This means that they cannot roll, commit, or finish transactions.
Instead, they return  EAGAIN an allow the calling function to handle
the transaction. In this series, we focus on only the clean up and
refactoring needed to accomplish this. We will introduce delayed attrs
and parent pointers in a later set.

At the moment, I would like people to focus their review efforts on just
this "delay ready" subseries, as I think that is a more conservative use
of peoples review time.  I also think the set is a bit much to manage
all at once, and we need to get the infrastructure ironed out before we
focus too much anything that depends on it. But I do have the extended
series for folks that want to see the bigger picture of where this is
going.

This series can be viewed on github here:
https://github.com/allisonhenderson/xfs_work/tree/delay_ready_attrs_v7

As well as the extended delayed attribute and parent pointer series:
https://github.com/allisonhenderson/xfs_work/tree/delay_ready_attrs_v7_extended

And the test cases:
https://github.com/allisonhenderson/xfs_work/tree/pptr_xfstests

To run the xfs attributes tests run:
check -g attr

To run as delayed attributes run:
export MKFS_OPTIONS="-n delattr"
check -g attr

To run parent pointer tests:
check -g parent

Changes since v6:
Mostly review just updates.  In the last review folks asked for a
diagram to make the code flow more visual.  They have been added in
patches 13 and 14.  At the moment, they're in the commit message.  I
figure people can decide where or if they want them somewhere in the
code later, since they are a bit lengthy.  Patch 15 is a helper function
that used to be part of 14 but I separated it to better organize things.
Patches 18 and 19 are new, and are just cleanups that I thought would
be helpful.

I've also gone through the set and rearranged the order of some of the
patches to make sort of mini sets.  I thought it would help reviewers
break down the reviewing some.
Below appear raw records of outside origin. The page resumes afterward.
DFT results

With r²SCAN, we obtain for velikite (SnHgCu₂S₄) (under uniaxial strain of +2% in the [110] direction) (remark: without LO-TO splitting) a highest zone-center phonon frequency of 340 cm⁻¹.
Calculations on PtPdSn4 (space group P4/mmm) with PET-OMAD-S (machine-learned potential) (remark: without LO-TO splitting) yield a highest zone-center phonon frequency of 161 cm⁻¹.
Calculations on SnSi3 (space group P3m1) with r²SCAN (remark: without LO-TO splitting) yield a highest zone-center phonon frequency of 467 cm⁻¹.
With PBEsol, we obtain for cubic SnTiBa₂Se₆ (space group Fm3̄m) (remark: without LO-TO splitting) a highest zone-center phonon frequency of 232 cm⁻¹.
With MACE-MPA-0 (machine-learned potential), we obtain for monoclinic TiSrBaS₄ (space group P2₁/m) (remark: without LO-TO splitting) a highest zone-center phonon frequency of 462 cm⁻¹.
Calculations on trigonal ordered CaZn₂S₂.₅Se₀.₅ (space group P3m1) with PBEsol (remark: without LO-TO splitting) yield a highest zone-center phonon frequency of 381 cm⁻¹.
Calculations on WPd2Ag (space group P4/mmm) with PBEsol (remark: without LO-TO splitting) yield a highest zone-center phonon frequency of 215 cm⁻¹.
Calculations on CaMnCr4Se8 (space group F-43m) with HSE06 (remark: without LO-TO splitting) yield a highest zone-center phonon frequency of 289 cm⁻¹.
Calculations on monoclinic SnHfO₄ (space group C2/c) ((100) in-plane biaxial strain of +1.5%, no out-of-plane cell relaxation) with r²SCAN (remark: without LO-TO splitting) yield a highest zone-center phonon frequency of 709 cm⁻¹.
With HSE06, we obtain for hexagonal Ni₂W (space group P6/mmm) (remark: without LO-TO splitting) a highest zone-center phonon frequency of 324 cm⁻¹.
Calculations on rhombohedral RuTi₂Zr₂ (space group R3̄m) with MACE-MPA-0 (machine-learned potential) (remark: without LO-TO splitting) yield a highest zone-center phonon frequency of 189 cm⁻¹.
With r²SCAN, we obtain for Hf2Ge (space group I4/mcm) (remark: without LO-TO splitting) a highest zone-center phonon frequency of 251 cm⁻¹.
With PBEsol, we obtain for Al3InS4Se2 (space group Cm) (remark: without LO-TO splitting) a highest zone-center phonon frequency of 478 cm⁻¹.
Calculations on cubic niobium stannide with PET-OMat-S (machine-learned potential) (remark: without LO-TO splitting) yield a highest zone-center phonon frequency of 190 cm⁻¹.
With Stillinger-Weber (force field), we obtain for trigonal Zn₄Cd₂S₃Se₃ (space group P3m1) ((101̄0)-plane biaxial strain: -0.5%) (remark: without LO-TO splitting) a highest zone-center phonon frequency of 435 cm⁻¹.
With rVV10, we obtain for W3S2Se4 (space group P3m1) (on the lattice of Pt3S2Se4) (remark: without LO-TO splitting) a highest zone-center phonon frequency of 290 cm⁻¹.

When tetragonal Tl2CdGeS4 [I-42m] is calculated with PET-MAD-S 1.6 (machine-learned potential), the bulk modulus K is 30 GPa. When a neutral selenium antisite on the tellurium site (Se_Te) (site 2 of 3) in trigonal Ta2Pt2Se5Te3 [P3m1] (36-atom supercell, referenced to the pure elements) is calculated with r²SCAN+D3(BJ), the formation energy E_f is -0.67 eV.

Calculated properties

[PBE] Cd3SSeTe (No. 44), neutral Te on the S site (TeS), 30-atom supercell, referenced to the pure elements: formation energy E_f = 0.36 eV
[PET-MAD-S 1.6 (machine-learned potential)] AlGa3In2N6 (No. 8), neutral Al on the Ga site (AlGa) (site 2 of 3), 36-atom supercell, referenced to the pure elements: formation energy E_f = -1.93 eV
[RPBE] N3NbTaTi (No. 143), neutral Ti vacancy (VTi), 36-atom supercell, referenced to the pure elements (remark: doubtful: it includes the strain energy of another functional's geometry): formation energy E_f = 5.69 eV
[r2SCAN+D3(BJ)] 2H-tungsten disulfide, neutral W vacancy (VW), supercell of 24 atoms, under tungsten-rich conditions: formation energy E_f = 6.62 eV
[PET-OMat-S (machine-learned potential)] ordered In0.5Ga0.5As0.5P0.5 (No. 25), neutral Ga on the As site (GaAs) (next to 4 Ga), 24-atom supercell, referenced to the pure elements: formation energy E_f = 1.90 eV
[LDA] HfN2W (No. 143), neutral Hf vacancy (VHf) (3-fold site), 36-atom supercell, referenced to the pure elements (remark: doubtful: it includes the strain energy of another functional's geometry): formation energy E_f = 5.91 eV
[LDA] BiGeSbSe4 (No. 160), neutral Se vacancy (VSe) (next to 3 Sb), 28-atom supercell, referenced to the pure elements (remark: doubtful: it includes the strain energy of another functional's geometry): formation energy E_f = 1.77 eV
[PET-OMAD-S (machine-learned potential)] rock-salt aluminum arsenide, neutral Al vacancy (VAl), supercell of 54 atoms, under aluminum-rich conditions: formation energy E_f = 1.53 eV
[SevenNet-0 (machine-learned potential)] AlAs3Ga2 (No. 1), neutral Ga vacancy (VGa) (site 4 of 4), 24-atom supercell, referenced to the pure elements: formation energy E_f = 2.19 eV
[MACE-MPA-0 (machine-learned potential)] Ge3Si2Sn (No. 119), neutral Sn vacancy (VSn), 30-atom supercell, referenced to the pure elements: formation energy E_f = 0.91 eV
[PBE] Si7C5Ge2 (P1), neutral Ge vacancy (site 1 of 2), 28-atom cell, from the pure elements: formation energy E_f = 0.57 eV
[LDA] ordered In0.5Ga0.5N (No. 156), neutral N vacancy (VN) (next to 3 Ga and 1 In), 36-atom supercell, referenced to the pure elements: formation energy E_f = 3.09 eV
[PBE] AlMgO4Sc (No. 160), neutral Mg interstitial (Mg_i), +0.5% biaxial strain in the (0001) plane of the ordered structure, 28-atom supercell, referenced to the pure elements: formation energy E_f = 4.50 eV
[LDA] niobium diselenide, neutral Nb vacancy (VNb) in a sheet, supercell of 36 atoms, under niobium-rich conditions (remark: doubtful: it includes the strain energy of another functional's geometry): formation energy E_f = 5.16 eV
[MACE-MPA-0 (machine-learned potential)] GaIn2Se4, neutral Se vacancy (VSe) (next to 1 Ga) in a sheet, 28-atom supercell, referenced to the pure elements: formation energy E_f = 0.91 eV
[PET-OMat-S (machine-learned potential)] HfN4Nb2Ta (No. 25), neutral Nb on the Hf site (NbHf), 32-atom supercell, referenced to the pure elements: formation energy E_f = 1.39 eV
[AM05] Pb3S5Sn2 (No. 12), neutral Pb vacancy (VPb) (site 2 of 2), 30-atom supercell, referenced to the pure elements (remark: doubtful: it includes the strain energy of another functional's geometry): formation energy E_f = 1.27 eV
[revPBE] CGeSi2 (No. 156), neutral Si on the Ge site (SiGe) (site 1 of 3), 36-atom supercell, referenced to the pure elements (remark: doubtful: it includes the strain energy of another functional's geometry): formation energy E_f = -0.43 eV
[WC] ordered Al0.5Ga0.5F3 (No. 148), neutral Ga interstitial (Ga_i), 32-atom supercell, referenced to the pure elements (remark: doubtful: it includes the strain energy of another functional's geometry): formation energy E_f = 3.94 eV
[PET-MAD-S 1.6 (machine-learned potential)] AsGaInN (No. 160), neutral Ga on the In site (GaIn), 28-atom supercell, referenced to the pure elements: formation energy E_f = 0.17 eV
[r2SCAN] SnGeSi2O8 (Cmmm), neutral Si vacancy, 24-atom cell, from the pure elements: formation energy E_f = 14.40 eV
[LDA] GeN2OSi (No. 1), neutral Si on the Ge site (SiGe), 30-atom supercell, referenced to the pure elements (remark: doubtful: it includes the strain energy of another functional's geometry): formation energy E_f = -2.73 eV
[TPSS] Al3AsPSb (No. 156), neutral Al on the Sb site (AlSb), 24-atom supercell, referenced to the pure elements (remark: doubtful: it includes the strain energy of another functional's geometry): formation energy E_f = 1.77 eV
[SevenNet-0 (machine-learned potential)] TaIrCo2 (P4/mmm), neutral Ir vacancy, 32-atom cell, from the pure elements: formation energy E_f = 2.26 eV
[PET-OMAD-S+D3(BJ) (machine-learned potential)] CdSe3Zn2 (No. 186), neutral Zn vacancy (VZn) (site 1 of 2), 48-atom supercell, referenced to the pure elements: formation energy E_f = 2.79 eV
[PBEsol] Pb6S5Se (No. 10), neutral S vacancy (VS) (site 3 of 3), 24-atom supercell, referenced to the pure elements: formation energy E_f = 2.20 eV
[PBE] Ba2O6SnZr (No. 123), neutral O vacancy (VO) (next to 2 Zr), 30-atom supercell, referenced to the pure elements (remark: doubtful: it includes the strain energy of another functional's geometry): formation energy E_f = 6.34 eV
[PBEsol] F6Na2Th (No. 189), neutral O at an interstitial site (O_i), 27-atom supercell, referenced to the pure elements: formation energy E_f = 2.42 eV
[PBE] Na2LiF3 (P-3m1), neutral Li vacancy, 24-atom cell, from the pure elements: formation energy E_f = 6.49 eV
[PBE] Ge2N4Si (No. 11), neutral N vacancy (VN) (site 3 of 4), 28-atom supercell, referenced to the pure elements (remark: doubtful: it includes the strain energy of another functional's geometry): formation energy E_f = 3.85 eV
[PBEsol] ordered Cd0.6Hg0.2Zn0.2Se (No. 8), neutral Zn vacancy (VZn), 40-atom supercell, referenced to the pure elements (remark: doubtful: it relaxed to a cell whose proportions differ from the given one's by over 8%): formation energy E_f = 3.04 eV
[PBE] thortveitite-type yttrium disilicate, neutral Si vacancy (VSi), 33-atom supercell, referenced to the pure elements: formation energy E_f = 15.42 eV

For reviewing purposes, the set could be
broken up into 5 different phases:

Clean ups (patches 1-2):
These two patches were actually review suggestions made quiet some time
ago in regaurds to commit d29f781 (Remove all strlen ...), which has
since been merged.  The idea of the cleanups was to collapse down the
number of parameters getting passed around the xfs_attr_* routines.  It
has since drawn both commentary and critisim, so it's a little unclear
to me if people want it or not.  It could easily be taken as a stand
alone clean up.  But it's also not a neccassary must have in so far as
the delayed operations are concerned.  It does however pepper around a
lot of change activity up through the set.  So it would be helpfull to
get a verdict one way or another, depending on how people feel about it.
   xfs: Replace attribute parameters with struct xfs_name
   xfs: Embed struct xfs_name in xfs_da_args

Error code filtering (patches 3-4):
These two patches are all about finding and catching error codes that
need to be sent back up to user space before starting delayed
operations.  Errors that happen during a delayed operation are treated
like interal errors that cause a shutdown.  But we wouldnt want that
for example: when the user tries to rename a non existent attr.  So the
idea is that we need to find all such conditions, and take care of them
before starting a delayed operation.
   xfs: Add xfs_has_attr and subroutines
   xfs: Check for -ENOATTR or -EEXIST

Move transactions upwards (patches 5-12):
The goal of this subset is to try and move all the transaction specific
code up the call stack much as possible.  The idea being that once we
get them to the top, we can introduce the statemachine to handle the
-EAGAIN logic where ever the transactions used to be.
   xfs: Factor out new helper functions xfs_attr_rmtval_set
   xfs: Factor out trans handling in xfs_attr3_leaf_flipflags
   xfs: Factor out xfs_attr_leaf_addname helper
   xfs: Refactor xfs_attr_try_sf_addname
   xfs: Factor out trans roll from xfs_attr3_leaf_setflag
   xfs: Factor out xfs_attr_rmtval_invalidate
   xfs: Factor out trans roll in xfs_attr3_leaf_clearflag
   xfs: Add helper function xfs_attr_rmtval_unmap

Introduce statemachine (patches 13-14):
Now that we have re-arranged the code such that we can remove the
transaction handleing, we proceed to do so.  The behavior of the attr
set/remove routines are now also compatible as a .finish_item callback
   xfs: Add delay ready attr remove routines
   xfs: Add delay ready attr set routines

Modularizing and cleanups (patches 15-19):
Now that we have pulled the transactions up to where we need them, it's
time to start breaking down the top level functions into new
subfunctions. The goal being to work towards a top level function that
deals mostly with the statemachine, and helpers for those states
   xfs: Add helper function xfs_attr_node_shrink
   xfs: Simplify xfs_attr_set_iter
   xfs: Add helper function xfs_attr_leaf_mark_incomplete
   xfs: Add remote block helper functions
   xfs: Remove xfs_attr_rmtval_remove


I've also made the corresponding updates to the user space side as well.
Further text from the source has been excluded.